DOCUMENT EXTRACT
┄┄┄┄┄┄┄┄┄┄

I'm thinking I should add the figures for power usage here of the accessories, its a good thing to know as you are trying to maximize your range:

 

 

Accessories off - 292 watts

Headlights on - 500 watts
Headlights/fog lights on - 688 watts
Radio on - 275 watts
Fan on high - 659 watts
Fan on low - 331 watts
Fan on low/driver seat warmer on high - 443 watts
 
So the energy consumption is:
 
Headlights - 208 watts.
Headlights plus fog lights - 396 watts

Headights High beams = 325 watts

Radio uses negligible power.  Note the amplifier is always on.
Fan on high - 384 watts.
Fan on low - 56 watts.
Fan on low/driver seat warmer on high - 151 watts

Wipers = 150 watts

 

A second measurement yielded slightly different results, so please note the figures are not 100% accurate but should give you some idea better than no idea.

┄┄┄┄┄┄┄┄┄┄

EXERCISE DIRECTIONS
Using the text on the power usage of accessories, give short answers to these:
(a) What wattage is listed for "Accessories off"?
(b) Which component is said to be always on?
(c) How many watts are given for the wipers?

DATA SHOWN

┄┄┄┄┄┄┄┄┄┄

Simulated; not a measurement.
{"formula": "Au2HfGa", "space_group": "I4/mmm", "property": "relaxed structure and formation energy", "method": {"name": "r²SCAN", "program": "our DFT code", "known_error": "On alloys and other crystals with few anions or none in our tests, it missed measured formation enthalpies by 0.05 eV per atom and volumes by 1.5% on average. Its competing phases and elements may have used any of our builds. Put on one zero, their energies agreed within 0.13 meV per atom in nine of ten, but about one magnetic run in fifty ended in another state."}, "notes": ["A learned potential took the relaxation's first steps, and DFT finished it. No distortion of lower symmetry was looked for, except any that an order of spins or orbitals brings, so the crystal may be unstable against one.", "The values with spin–orbit coupling rest on a further run, with no atom moved. All the others leave it out. In our tests on six compounds, our DFT code and VASP differed by 0.01 eV per atom on average in the coupling's effect on the formation energy.", "The hull is built from a list of measured and predicted phases of these elements, in the same method. Most of those were relaxed by a learned potential and then loosely by DFT, which in a few left the potential's cell as it was.", "In our tests the cohesive energies of 22 transition metals missed by 0.4 eV per atom on average, and a compound carries its elements' errors in proportion.", "The states at the Fermi level are averaged over about 0.1 eV.", "The formation energy is relative to fcc Au, hcp Hf and α-Ga."], "structure": {"cell": {"a": 4.287, "c": 7.776}, "sites": [["Au", "4d", 0, 0.5, 0.25], ["Hf", "2a", 0, 0, 0], ["Ga", "2b", 0, 0, 0.5]], "relaxed_in": "r²SCAN", "before_relaxation": {"source": "a calculated one from the Alexandria database", "space_group": "I4/mmm", "cell": {"a": 4.438, "c": 7.461}, "sites": [["Au", "4d", 0, 0.5, 0.25], ["Hf", "2a", 0, 0, 0], ["Ga", "2b", 0, 0, 0.5]]}}, "values": {"formation_energy_eV_per_atom": -0.4, "energy_above_hull_meV_per_atom": 97, "cohesive_energy_eV_per_atom": 4.41, "band_gap_eV": 0.0, "states_at_fermi_level_per_eV_per_atom": 0.41, "unenhanced_sommerfeld_coefficient_mJ_per_K2_per_mol_of_atoms": 0.97, "density_g_per_cm3": 14.92, "volume_Å3_per_atom": 17.87, "magnetic_order": "none", "formation_energy_with_spin_orbit_eV_per_atom": -0.416, "band_gap_with_spin_orbit_eV": 0.0, "states_at_fermi_level_with_spin_orbit_per_eV_per_atom": 0.43, "dimensions_of_bonding": 3, "is_polar": false, "nearest_neighbours_Å": {"Au–Ga": 2.89, "Au–Hf": 2.89}, "neighbours": {"Au": "4 Hf at 2.89 Å, 4 Ga at 2.89 Å and 4 Au at 3.03 Å [cuboctahedron]", "Hf": "8 Au at 2.89 Å and 4 Ga at 3.03 Å [cuboctahedron]", "Ga": "8 Au at 2.89 Å and 4 Hf at 3.03 Å [cuboctahedron]"}, "lowest_mixture_of_other_formulas": [{"formula": "HfAu2", "space_group": "I4/mmm", "share_of_atoms": 0.5, "formation_energy_eV_per_atom": -0.596, "structure_is_from": "the Materials Project"}, {"formula": "AuGa2", "space_group": "Fm-3m", "share_of_atoms": 0.25, "formation_energy_eV_per_atom": -0.225, "structure_is_from": "the Materials Project"}, {"formula": "HfAuGa", "space_group": "P-6m2", "share_of_atoms": 0.25, "formation_energy_eV_per_atom": -0.574, "structure_is_from": "the Materials Project"}], "energy_above_that_mixture_meV_per_atom": 97}, "notes_on_the_results": {"notes": ["Another structure of this formula, one built by analogy in space group Fm-3m, lies 2 meV per atom above the crystal, which counts as a tie, and has nearly the same volume.", "No lower state came from starting with parallel or opposed spins."]}, "run_times": {"relaxation_and_ground_state": ["The learned potential PET-MAD, first guess at the structure, which DFT may not use (4 atoms): 11 s on 4 vCPUs (Intel Xeon).", "Our DFT code, r²SCAN single point, 9 runs: from 5 s (4 atoms, 8×8×8 k-mesh, light settings) to 26 s (8 atoms, 256 k-points, spin-polarised, light settings) on 4 vCPUs (Intel Xeon), summing to 1.7 min.", "Our DFT code, r²SCAN relaxation (4 atoms, 600 k-points, 4 steps): 10 s on 4 vCPUs (Intel Xeon).", "Our DFT code, r²SCAN relaxation (4 atoms, 3,456 k-points, 8 steps): 10 s on 16 vCPUs (AMD EPYC).", "Our DFT code, r²SCAN single point with band energies (4 atoms, 600 k-points, bands at 307 k-points): 14 s on 4 vCPUs (Intel Xeon).", "Our DFT code, r²SCAN single point with density of states (4 atoms, 2,025 k-points): 21 s on 4 vCPUs (Intel Xeon).", "Our DFT code, r²SCAN+SOC single point with density of states (4 atoms, 2,025 k-points): 19 s on 16 vCPUs (Intel Xeon).", "Together these used 18 vCPU-minutes."]}}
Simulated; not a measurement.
{"formula": "Ag6ZnAl3", "space_group": "P2_1/m", "property": "relaxed structure and formation energy", "method": {"name": "r²SCAN", "program": "dft", "known_error": "On alloys and other crystals with few anions or none in our tests, it missed measured formation enthalpies by 0.05 eV per atom and volumes by 1.5% on average. Its competing phases and elements may have used any of our builds. Put on one zero, their energies agreed within 0.13 meV per atom in nine of ten, but about one magnetic run in fifty ended in another state."}, "notes": ["A learned potential took the relaxation's first steps, and DFT finished it. No distortion of lower symmetry was looked for, except any that an order of spins or orbitals brings, so the crystal may be unstable against one.", "The hull is built from a list of measured and predicted phases of these elements, in the same method. Most of those were relaxed by a learned potential and then loosely by DFT, which in a few left the potential's cell as it was.", "In our tests the cohesive energies of 22 transition metals missed by 0.4 eV per atom on average, and a compound carries its elements' errors in proportion.", "The states at the Fermi level are averaged over about 0.1 eV.", "A label such as Ag1 counts that element's sites, in the structure's order.", "The formation energy is relative to fcc Ag, hcp Zn and fcc Al.", "Our list of phases has no other structure of this formula, so none was compared."], "structure": {"cell": {"a": 7.561, "b": 4.597, "c": 9.9, "beta": 108.71}, "sites": [["Ag", "2e", 0.016, 0.25, 0.1714], ["Ag", "2e", 0.194, 0.25, 0.9627], ["Ag", "2e", 0.1936, 0.25, 0.4695], ["Ag", "2e", 0.5982, 0.25, 0.0681], ["Ag", "2e", 0.598, 0.25, 0.5819], ["Ag", "2e", 0.7898, 0.25, 0.3617], ["Zn", "2e", 0.997, 0.25, 0.6625], ["Al", "2e", 0.3929, 0.25, 0.7701], ["Al", "2e", 0.4017, 0.25, 0.2705], ["Al", "2e", 0.8013, 0.25, 0.8726]], "relaxed_in": "r²SCAN", "before_relaxation": {"source": "a calculated one from the Alexandria database", "space_group": "P2_1/m", "cell": {"a": 7.661, "b": 4.767, "c": 9.784, "beta": 108.85}, "sites": [["Ag", "2e", 0.0157, 0.25, 0.1662], ["Ag", "2e", 0.1959, 0.25, 0.957], ["Ag", "2e", 0.2001, 0.25, 0.4701], ["Ag", "2e", 0.5971, 0.25, 0.0677], ["Ag", "2e", 0.5994, 0.25, 0.5825], ["Ag", "2e", 0.7931, 0.25, 0.3635], ["Zn", "2e", 0.9942, 0.25, 0.6599], ["Al", "2e", 0.3996, 0.25, 0.7706], ["Al", "2e", 0.4022, 0.25, 0.2686], ["Al", "2e", 0.7986, 0.25, 0.8734]]}}, "values": {"formation_energy_eV_per_atom": -0.035, "energy_above_hull_meV_per_atom": 19, "cohesive_energy_eV_per_atom": 2.98, "band_gap_eV": 0.0, "states_at_fermi_level_per_eV_per_atom": 0.28, "unenhanced_sommerfeld_coefficient_mJ_per_K2_per_mol_of_atoms": 0.66, "density_g_per_cm3": 8.09, "volume_Å3_per_atom": 16.3, "magnetic_order": "none", "dimensions_of_bonding": 3, "is_polar": false, "nearest_neighbours_Å": {"Ag–Al": 2.72, "Ag–Zn": 2.77}, "neighbours": {"Ag1": "4 Al (1 at 2.76, 2 at 2.79 and 1 at 2.88 Å), 6 Ag at 2.80 to 2.99 Å and 2 Zn at 2.85 Å [anticuboctahedron]", "Ag2": "5 Al (1 at 2.78, 3 at 2.81 and 1 at 2.95 Å), 6 Ag at 2.80 to 2.90 Å and 1 Zn at 2.87 Å [anticuboctahedron]", "Ag3": "3 Zn (1 at 2.77 and 2 at 2.80 Å), 7 Ag at 2.82 to 2.92 Å and 2 Al at 2.87 and 2.89 Å [anticuboctahedron]", "Ag4": "5 Al at 2.79 to 2.86 Å and 7 Ag at 2.80 to 2.99 Å [anticuboctahedron]", "Ag5": "5 Al at 2.72 to 2.96 Å, 1 Zn at 2.86 Å and 6 Ag at 2.90 to 2.98 Å [anticuboctahedron]", "Ag6": "3 Al at 2.78 Å, 6 Ag at 2.80 to 2.98 Å and 3 Zn (2 at 2.86 and 1 at 2.89 Å) [anticuboctahedron]", "Zn": "10 Ag at 2.77 to 2.89 Å and 2 Al at 2.84 and 2.91 Å [anticuboctahedron]", "Al1 and Al3": "8 Ag at 2.78 to 2.88 Å, 1 Zn at 2.84 to 2.91 Å and 3 Al at 2.87 to 2.92 Å [anticuboctahedron]", "Al2": "8 Ag at 2.72 to 2.96 Å and 4 Al at 2.87 Å [anticuboctahedron]"}, "shortest_distances_of_other_pairs_Å": {"Zn–Zn": 3.97}, "lowest_mixture_of_other_formulas": [{"formula": "Ag3Al", "space_group": "R3", "share_of_atoms": 0.5, "formation_energy_eV_per_atom": -0.064, "structure_is_from": "the Materials Project"}, {"formula": "AgAl", "space_group": "Pmmn", "share_of_atoms": 0.35, "formation_energy_eV_per_atom": -0.043, "structure_is_from": "Alexandria"}, {"formula": "AgZn2", "space_group": "Fd-3m", "share_of_atoms": 0.15, "formation_energy_eV_per_atom": -0.048, "structure_is_by_analogy": true}], "energy_above_that_mixture_meV_per_atom": 19}, "notes_on_the_results": {"notes": ["No lower state came from starting with parallel spins."]}, "run_times": {"relaxation_and_ground_state": ["The learned potential PET-MAD, first guess at the structure, which DFT may not use (20 atoms): 15 s on 4 vCPUs (AMD EPYC).", "r²SCAN single point (20 atoms, 36 k-points, spin-polarised): 82 s on 4 vCPUs (Intel Xeon).", "r²SCAN single point, 4 runs (20 atoms): from 10 s to 23 s (both of those: 96 k-points, spin-polarised, light settings) on 16 vCPUs, summing to 67 s.", "r²SCAN relaxation, 2 runs (20 atoms): 30 s (120 k-points, 5 steps) and 51 s (270 k-points, 4 steps) on 16 vCPUs (Intel Xeon).", "r²SCAN single point with band energies (20 atoms, 144 k-points, bands at 216 k-points): 21 s on 16 vCPUs (AMD EPYC).", "Together these used 52 vCPU-minutes."]}}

┄┄┄┄┄┄┄┄┄┄

OUTPUT OF THE EXERCISE
(a) 292 watts
(b) The amplifier
(c) 150 watts